Database Research Group Events

Winter 2006

Note: Events of interest to the Database Research Group are posted to the uw.cs.database newsgroup and are mailed to the dbgroup mailing lists: db-faculty (for DB group faculty), db-grads (for DB group graduate students), and db-friends (for DB group alumni, visitors, and friends). If you wish to subscribe to one of these lists, send mail to majordomo@db with "subscribe <list>" in the message body, where <list> is the list you wish to subscribe to.  For example, use "subscribe db-friends" to subscribe to the db-friends list. To unsubscribe, send "unsubscribe <list>" to the same address.
DB group meetings
The DB group meets most Friday afternoons at 2pm, usually in DC1331. See the list of current events for times and locations of upcoming meetings. Each meeting lasts for an hour and features an informal presentation by one of the members of the group. Everyone is welcome to attend. These talks are intended to raise questions and to stimulate discussion rather than being polished presentations of research results. Speakers are determined using a rotating speaker list, which can be found on the DB group meeting page
DB seminar series
The DB seminar series features visiting speakers. These seminars are more-or-less monthly, and are usually scheduled on Monday mornings at 11am. See the list of current events for times and locations of upcoming seminars. The full schedule can be found on the DB seminar series page.

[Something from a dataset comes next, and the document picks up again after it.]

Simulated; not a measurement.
{"formula": "TiAl8", "space_group": "I4/mmm", "property": "relaxed structure and formation energy", "method": {"name": "r²SCAN", "program": "dft", "known_error": "On alloys and other crystals with few anions or none in our tests, it missed measured formation enthalpies by 0.05 eV per atom and volumes by 1.5% on average. Its competing phases and elements may have used any of our builds. Put on one zero, their energies agreed within 0.13 meV per atom in nine of ten, but about one magnetic run in fifty ended in another state."}, "notes": ["A learned potential took the relaxation's first steps, and DFT finished it. No distortion of lower symmetry was looked for, except any that an order of spins or orbitals brings, so the crystal may be unstable against one.", "The hull is built from a list of measured and predicted phases of these elements, in the same method. Most of those were relaxed by a learned potential and then loosely by DFT, which in a few left the potential's cell as it was.", "In our tests the cohesive energies of 22 transition metals missed by 0.4 eV per atom on average, and a compound carries its elements' errors in proportion.", "The states at the Fermi level are averaged over about 0.1 eV.", "A label such as Al1 counts that element's sites, in the structure's order.", "The formation energy is relative to ω-Ti (lower in r²SCAN than its usual form) and fcc Al.", "Our list of phases has no other structure of this formula, so none was compared."], "values": {"formation_energy_eV_per_atom": -0.101, "energy_above_hull_meV_per_atom": 95, "cohesive_energy_eV_per_atom": 3.81, "band_gap_eV": 0.0, "states_at_fermi_level_per_eV_per_atom": 0.6, "unenhanced_sommerfeld_coefficient_mJ_per_K2_per_mol_of_atoms": 1.41, "density_g_per_cm3": 3.05, "volume_Å3_per_atom": 15.95, "magnetic_order": "none", "dimensions_of_bonding": 3, "is_polar": false, "nearest_neighbours_Å": {"Ti–Al": 2.79, "Al–Al": 2.8}, "neighbours": {"Ti": "12 Al (8 at 2.79 and 4 at 2.83 Å) [cuboctahedron]", "Al1": "2 Ti at 2.79 Å and 10 Al at 2.80 to 2.87 Å [cuboctahedron]", "Al2": "11 Al at 2.81 to 2.89 Å and 1 Ti at 2.83 Å [cuboctahedron]"}, "shortest_distances_of_other_pairs_Å": {"Ti–Ti": 3.94}, "lowest_mixture_of_other_formulas": [{"formula": "Al", "share_of_atoms": 0.556}, {"formula": "TiAl3", "space_group": "I4/mmm", "share_of_atoms": 0.444, "formation_energy_eV_per_atom": -0.44}], "energy_above_that_mixture_meV_per_atom": 95}, "structure": {"cell": {"a": 8.537, "c": 3.938}, "sites": [["Ti", "2a", 0, 0, 0], ["Al", "8h", 0.3358, 0.3358, 0], ["Al", "8i", 0.331, 0, 0]], "relaxed_in": "r²SCAN", "before_relaxation": {"source": "a calculated one from the Open Quantum Materials Database", "space_group": "I4/mmm", "cell": {"a": 8.675, "c": 3.917}, "sites": [["Ti", "2a", 0, 0, 0], ["Al", "8h", 0.3367, 0.3367, 0], ["Al", "8i", 0.3301, 0, 0]]}}, "notes_on_the_results": {"notes": ["No lower state came from starting with parallel or opposed spins."]}, "run_times": {"relaxation_and_ground_state": ["The learned potential PET-MAD, first guess at the structure, which DFT may not use (9 atoms): 10 s on 4 vCPUs (AMD EPYC).", "r²SCAN single point, 9 runs: from 4 s (9 atoms, 360 k-points, light settings) to 43 s (18 atoms, 160 k-points, spin-polarised, light settings) on 4 vCPUs, summing to 1.8 min.", "r²SCAN relaxation, 2 runs (9 atoms): 8 s (648 k-points, 4 steps) and 13 s (320 k-points, 7 steps) on 4 vCPUs.", "r²SCAN single point with band energies (9 atoms, 320 k-points, bands at 150 k-points): 9 s on 4 vCPUs (AMD EPYC).", "Together these used 9.7 vCPU-minutes."]}}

Recent and Upcoming Events

DB Meeting: Friday January 6, 2:00pm, DC1331
Speaker: David Toman

DB Meeting: Friday January 13, 2:00pm, DC1331
Speaker: Oguzhan Ozmen
Title: End-to-End Database Physical Design in a Virtualized World
Abstract: A database is "physically" composed of tables, materialized views, indexes and other data(base) structures, and meta-information which glues all of these components (i.e. database objects). Organization of those components is defined as "physical database design". Mainly, physical database design has two major steps: selecting objects and laying out or mapping them on the storage. Currently, available database design tools try to automate/facilitate the first step. For example, IBM DB2 Advisor Tool employs optimizer to select which indexes to create for the sake of performance. Unlike the first step, database-oriented research is mostly blind to the second step because a DBMS is not aware of the details of the complex storage system underlying itself. This abstraction, hiding the details of storage system from applications, is called storage virtualization; any application even the operating system sees a single storage (or a set of storages each of) which is actually composed of a pool of storage devices. Thus, mapping/laying out aforementioned physical database objects onto actual storage system is out of control of the DBMS, and generally handled by human administrators (storage system administrators), most probably, other than DBAs. There is also research being done on the design of physical storage system; however, it is mostly independent of database-oriented approach and mainly based on different concerns, e.g. lowering the cost. Thus, the second step of physical database design, automation of the layout of database objects, remains as an open problem and untouched when compared to the first step. In this talk, the current state of layout automation will be presented and a possible way of combining database and storage systems-oriented approaches to achieve an "end-to-end database physical design" is discussed.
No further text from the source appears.